Information Lifecycle Management and the cost of forgetfulness
Maxwell’s demon is a classic thought experiment that illustrates the second law of thermodynamics. The conundrum drove Ludwig Boltzmann to suicide. Leo Szilard, a contemporary and friend of Einstein, and one of the first proponents of the atomic bomb, provided the first refutation in 1929 – Maxwell’s demon appears to create energy from scratch, but what it is really doing is transferring entropy to the outside world.
In his analysis, Szilard considered alternative demons that would overcome his objection, and for one of them, now known as the Szilard Engine, his interesting conclusion is that it cannot work because forgetting information from memory in itself incurs thermodynamic costs. To make a real-world analogy – you may pay to get information in the form of your daily newspaper, but disposing of all that paper also incurs real costs in the form of garbage hauling taxes, even if you are not aware of them. In the cosmic order, getting rid of data is as important as acquiring it in the first place.
One of the buzzwords of the day in IT is Information Lifecycle Management, This basically means using a fancy database to track information assets, how they are stored, backed up and disposed of in accordance to retention policies and various legislative mandates like the Sarbanes-Oxley law. Companies like Microsoft discovered to their dismay the consequences of having incriminating information dragged into court under subpoena.
It seems the price of forgetfulness is eternal vigilance…

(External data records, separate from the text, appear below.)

Computed values

When the (111) surface of K2WCl6 in Fm-3m (17.3 Å film) is calculated with PET-OMat-S (machine-learned potential), the surface energy per unit area is 0.0 J/m².

We ran PBE+D3(BJ) on the (0001) surface of A-type Lu2O3 in P-3m1 (11.5 Å film) (remark: doubtful: it includes the strain energy of another functional's geometry) and found that its surface energy per unit area is 1.0 J/m².

We ran PBEsol on the (001) facet of Ni$_{3}$Mg$_{4}$ in C2/m, No. 12 (16.0 Å slab) and found that its surface energy per unit area is 1.2 J/m².

We ran optB88-vdW on the (010) facet of ScYLa$_{2}$O$_{6}$ in Cm, No. 8 (5.6 Å slab) (remark: doubtful: it includes the strain energy of another functional's geometry) and found that its surface energy per unit area is 1.3 J/m².

When the (0001) surface of Ga in R-3m (6.1 Å film) is calculated with r²SCAN, the surface energy per unit area is 0.6 J/m². Experiment gives Ga (Cmce) a mean surface energy of 0.767 J/m² (283 to 293 K).

When the (11-20) facet of δ-tungsten mononitride in P-6m2, No. 187 (8.6 Å slab) is calculated with PBE, the surface energy per unit area is 1.7 J/m².

When the (001) facet of Nb$_{2}$TaC$_{3}$ in Immm, No. 71 (14.3 Å slab) is calculated with PET-MAD-S 1.6 (machine-learned potential), the surface energy per unit area is 3.3 J/m².

We ran r²SCAN on the (110) facet of SnZnTi$_{2}$ in Pmmm, No. 47 (7.1 Å slab) and found that its surface energy per unit area is 1.3 J/m².

When the (100) surface of Rb2S3 in Cmc21 (11.3 Å film) is calculated with PET-OMAD-S (machine-learned potential), the surface energy per unit area is 0.2 J/m².

We ran PBEsol on the (11-20) facet of CaSrO$_{2}$ in P-6m2, No. 187 (5.1 Å slab) and found that its surface energy per unit area is 1.2 J/m².

We ran PBEsol on the (100) facet of Ni$_{3}$Mo in Pmmn, No. 59 (8.4 Å slab) and found that its surface energy per unit area is 2.6 J/m².

When the (010) facet of Al$_{3}$GaAs$_{3}$Sb in Cm, No. 8 (10.2 Å slab) is calculated with LDA, the surface energy per unit area is 0.8 J/m².

When the (001) surface of AgCu6 in C2/m (5.7 Å film) is calculated with r²SCAN, the surface energy per unit area is 1.9 J/m².

We ran PET-OMAD-S (machine-learned potential) on the (100) facet of Sc$_{4}$YN$_{5}$ in C2/m, No. 12 (9.4 Å slab) and found that its surface energy per unit area is 3.0 J/m².

When the (110) surface of zinc-blende CdTe in F-43m (7.0 Å film) is calculated with PBEsol, the surface energy per unit area is 0.3 J/m².

When the (100) facet of NiCoB$_{2}$ in P2$_{1}$/m, No. 11 (3.7 Å slab) is calculated with PBE (remark: doubtful: it includes the strain energy of another functional's geometry), the surface energy per unit area is 2.7 J/m².

We ran PBE+D3 on the (11-20) surface of Ga5P2As3 in R3m (6.0 Å film) (remark: doubtful: it includes the strain energy of another functional's geometry) and found that its surface energy per unit area is 0.9 J/m².

When the (010) facet of Pt$_{2}$GeSi in P2$_{1}$/m, No. 11 (5.5 Å slab) is calculated with optB88-vdW (remark: doubtful: it includes the strain energy of another functional's geometry), the surface energy per unit area is 1.4 J/m².

When the (110) facet of Ni$_{2}$GeSi in Pmm2, No. 25 (4.5 Å slab) is calculated with PBE (remark: doubtful: it includes the strain energy of another functional's geometry), the surface energy per unit area is 0.9 J/m².

We ran RPBE on the (110) facet of SnCs$_{2}$Br$_{2}$I$_{4}$ in Imm2, No. 44 (6.9 Å slab) (remark: doubtful: it includes the strain energy of another functional's geometry) and found that its surface energy per unit area is 0.0 J/m².

When the (100) facet of Hg$_{2}$K in Imma, No. 74 (7.6 Å slab) is calculated with PBEsol, the surface energy per unit area is 0.3 J/m².

We ran PBEsol on the (110) facet of In$_{2}$Sc$_{3}$N$_{5}$ in I4/mmm, No. 139 (9.1 Å slab) and found that its surface energy per unit area is 1.1 J/m².

We ran PW91 on the (001) facet of WSBr in F-43m, No. 216 (15.1 Å slab) (remark: doubtful: it includes the strain energy of another functional's geometry) and found that its surface energy per unit area is 0.3 J/m².

We ran PBE on the (11-20) facet of Zn$_{2}$SSe in P3m1, No. 156 (7.9 Å slab) and found that its surface energy per unit area is 0.3 J/m².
PW91 run on Pd4SiGe [P-6m2] finished: density of electronic states g(E) within roughly 0.2 eV on either side of the Fermi level = 0.478 states/eV per atom
DFT-PBE run on MnCo3 [Pm-3m], same cell size and shape as TiCo3 finished: density of electronic states g(E) within roughly 0.2 eV on either side of the Fermi level = 1.620 states/eV per atom, average vF = 2.390 10⁵ m/s, spin polarization P close to the Fermi level = -14.32 %, maximum local spin moment = 2.663 μB [observed: unstrained Co0.75Mn0.25 (alloy, Fm-3m): ordered moment = 0.6 μB (for Co, average moment)]
DFT (r2SCAN) run on Sr2RuNbO6 [P4/mmm], pressurized to 4.5 GPa (remark: doubtful) finished: density of electronic states g(E) within roughly 0.2 eV on either side of the Fermi level = 0.144 states/eV per atom, spin polarization P close to the Fermi level = -86.16 %, maximum local spin moment = 0.605 μB
DFT-PBEsol run on FeCoB2 [P21/m] (remark: doubtful: the average over energy may be far from the value at the Fermi level itself, and can even change the other way) finished: density of electronic states g(E) within roughly 0.2 eV on either side of the Fermi level = 0.480 states/eV per atom
DFT-PBE run on CuNi2AuSn2 [P-3m1] finished: density of electronic states g(E) within roughly 0.2 eV on either side of the Fermi level = 0.332 states/eV per atom
DFT-PBE run on HfZr4N5 [R-3m] finished: density of electronic states g(E) within roughly 0.2 eV on either side of the Fermi level = 0.347 states/eV per atom
r2SCAN+rVV10 run on VAuZn2 [P4/mmm] finished: density of electronic states g(E) within roughly 0.2 eV on either side of the Fermi level = 0.534 states/eV per atom, average vF = 4.273 10⁵ m/s
DFT-PBE run on tetragonal WSi2, -2.25% [100] uniaxial strain, lateral dimensions fixed finished: density of electronic states g(E) within roughly 0.2 eV on either side of the Fermi level = 0.100 states/eV per atom, energy difference ΔE with respect to the unstrained lattice = 9.559 meV atom⁻¹, σ (uniaxial, tension positive) = -10.12 GPa
DFT-PBE run on Pd2NiGe2Si [P-4m2] finished: density of electronic states g(E) within roughly 0.2 eV on either side of the Fermi level = 0.307 states/eV per atom
DFT-PBE run on IrCuAl [C2/m] finished: density of electronic states g(E) within roughly 0.2 eV on either side of the Fermi level = 0.528 states/eV per atom
DFT-PBEsol run on Co2AgCu [R3m] finished: density of electronic states g(E) within roughly 0.2 eV on either side of the Fermi level = 0.588 states/eV per atom, average vF = 4.700 10⁵ m/s, spin polarization P close to the Fermi level = -47.85 %, maximum local spin moment = 1.668 μB
DFT-PBEsol run on rock-salt AlAs [Fm-3m] finished: density of electronic states g(E) within roughly 0.2 eV on either side of the Fermi level = 0.394 states/eV per atom, average vF = 7.507 10⁵ m/s
LDA (VWN) run on B2 RuAl [Pm-3m], pressurized to 7.5 GPa finished: density of electronic states g(E) within roughly 0.2 eV on either side of the Fermi level = 0.765 states/eV per atom, average vF = 5.747 10⁵ m/s, direction-averaged ωp = 7.922 eV, orientation-averaged ρλ product = 5.499 10⁻¹⁶ Ω m²
DFT (r2SCAN) run on NiPTe3 [C2/m] finished: density of electronic states g(E) within roughly 0.2 eV on either side of the Fermi level = 0.607 states/eV per atom
WC run on layered perovskite Sr2MoO4, under uniaxial strain of +2.4% in the [110] direction finished: density of electronic states g(E) within roughly 0.2 eV on either side of the Fermi level = 0.386 states/eV per atom
DFT (LDA) run on TiNb3Al2C2 [P3m1], (0001) biaxial strain, ε = +1.2% finished: density of electronic states g(E) within roughly 0.2 eV on either side of the Fermi level = 0.406 states/eV per atom
DFT (r2SCAN) run on TaMo [R-3m], +4.5% biaxial strain in the (0001) plane finished: density of electronic states g(E) within roughly 0.2 eV on either side of the Fermi level = 0.848 states/eV per atom, energy difference ΔE with respect to the unstrained lattice = 68.60 meV atom⁻¹, mean in-plane normal stress in the tension-positive convention = 14.91 GPa
DFT-PBE run on Pb7Sn [P3m1] finished: density of electronic states g(E) within roughly 0.2 eV on either side of the Fermi level = 0.273 states/eV per atom
LAK run on TiMoN2 [P4/mmm], same cell size and shape as TiNbN2 finished: density of electronic states g(E) within roughly 0.2 eV on either side of the Fermi level = 0.608 states/eV per atom
DFT-PBEsol run on Sb2O3 [P4_2/mcm], same cell size and shape as Y2O3 (remark: doubtful) finished: density of electronic states g(E) within roughly 0.2 eV on either side of the Fermi level = 0.136 states/eV per atom
PBE+SOC run on HfN [Fm-3m], same cell size and shape as NbN finished: density of electronic states g(E) within roughly 0.2 eV on either side of the Fermi level = 0.274 states/eV per atom, average vF = 11.53 10⁵ m/s
DFT-PBE run on NbSe2, sheet, +1.5% biaxial strain in its plane finished: density of electronic states g(E) within roughly 0.2 eV on either side of the Fermi level = 0.940 states/eV per atom, energy difference ΔE with respect to the unstrained lattice = 5.160 meV atom⁻¹, avg. in-plane σ2D (tension > 0) = 1.699 N/m
DFT-PBEsol run on FeNiBAs [Pm], pressurized to 6 GPa finished: density of electronic states g(E) within roughly 0.2 eV on either side of the Fermi level = 0.549 states/eV per atom, spin polarization P close to the Fermi level = -21.73 %, maximum local spin moment = 0.792 μB
DFT-PBE run on HfTaO4 [P4/mmm] finished: density of electronic states g(E) within roughly 0.2 eV on either side of the Fermi level = 0.729 states/eV per atom
revTPSS run on Ta3VC4 [Pmmm] finished: density of electronic states g(E) within roughly 0.2 eV on either side of the Fermi level = 0.386 states/eV per atom
r2SCAN+SOC run on NbMoS4 [P-6m2], +1.5% biaxial strain in the (0001) plane finished: density of electronic states g(E) within roughly 0.2 eV on either side of the Fermi level = 0.435 states/eV per atom
BLYP run on ReSnS4, sheet finished: density of electronic states g(E) within roughly 0.2 eV on either side of the Fermi level = 0.854 states/eV per atom
SCAN run on Sr2TiNbO6 [P4/mmm] finished: density of electronic states g(E) within roughly 0.2 eV on either side of the Fermi level = 0.196 states/eV per atom
DFT-PBE run on LaAuIn [P-62m] finished: density of electronic states g(E) within roughly 0.2 eV on either side of the Fermi level = 0.504 states/eV per atom
vdW-DF run on Ti2Ta2NbCo5 [P4/mmm], under biaxial strain of +3% in the (110) plane, other dimensions fixed finished: density of electronic states g(E) within roughly 0.2 eV on either side of the Fermi level = 1.367 states/eV per atom, mean in-plane normal stress in the tension-positive convention = 10.29 GPa
DFT-PBE run on HfNbO4 [P-4m2] finished: density of electronic states g(E) within roughly 0.2 eV on either side of the Fermi level = 0.657 states/eV per atom
DFT-PBE run on hcp Al [P63/mmc] finished: density of electronic states g(E) within roughly 0.2 eV on either side of the Fermi level = 0.430 states/eV per atom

A side note – one of the things that seems consistently forgotten whenever designing a database is archiving and deleting old historical data – the data just keeps accumulating, usually until the database becomes obsolete and is decommissioned or the original designers have moved on to other jobs. In large scale databases, the efficient archiving of data requires partitioning, and is several orders of magnitude harder if the partitioning was poorly designed in the original data model. For instance, if some classers of historical data have to be held for longer retention period than others, make sure they are stored in different partitions as well, otherwise separating them will require lengthy batches. If you are specifying a database today, for your successors’ sake, plan for the orderly disposal of data once it is no longer relevant.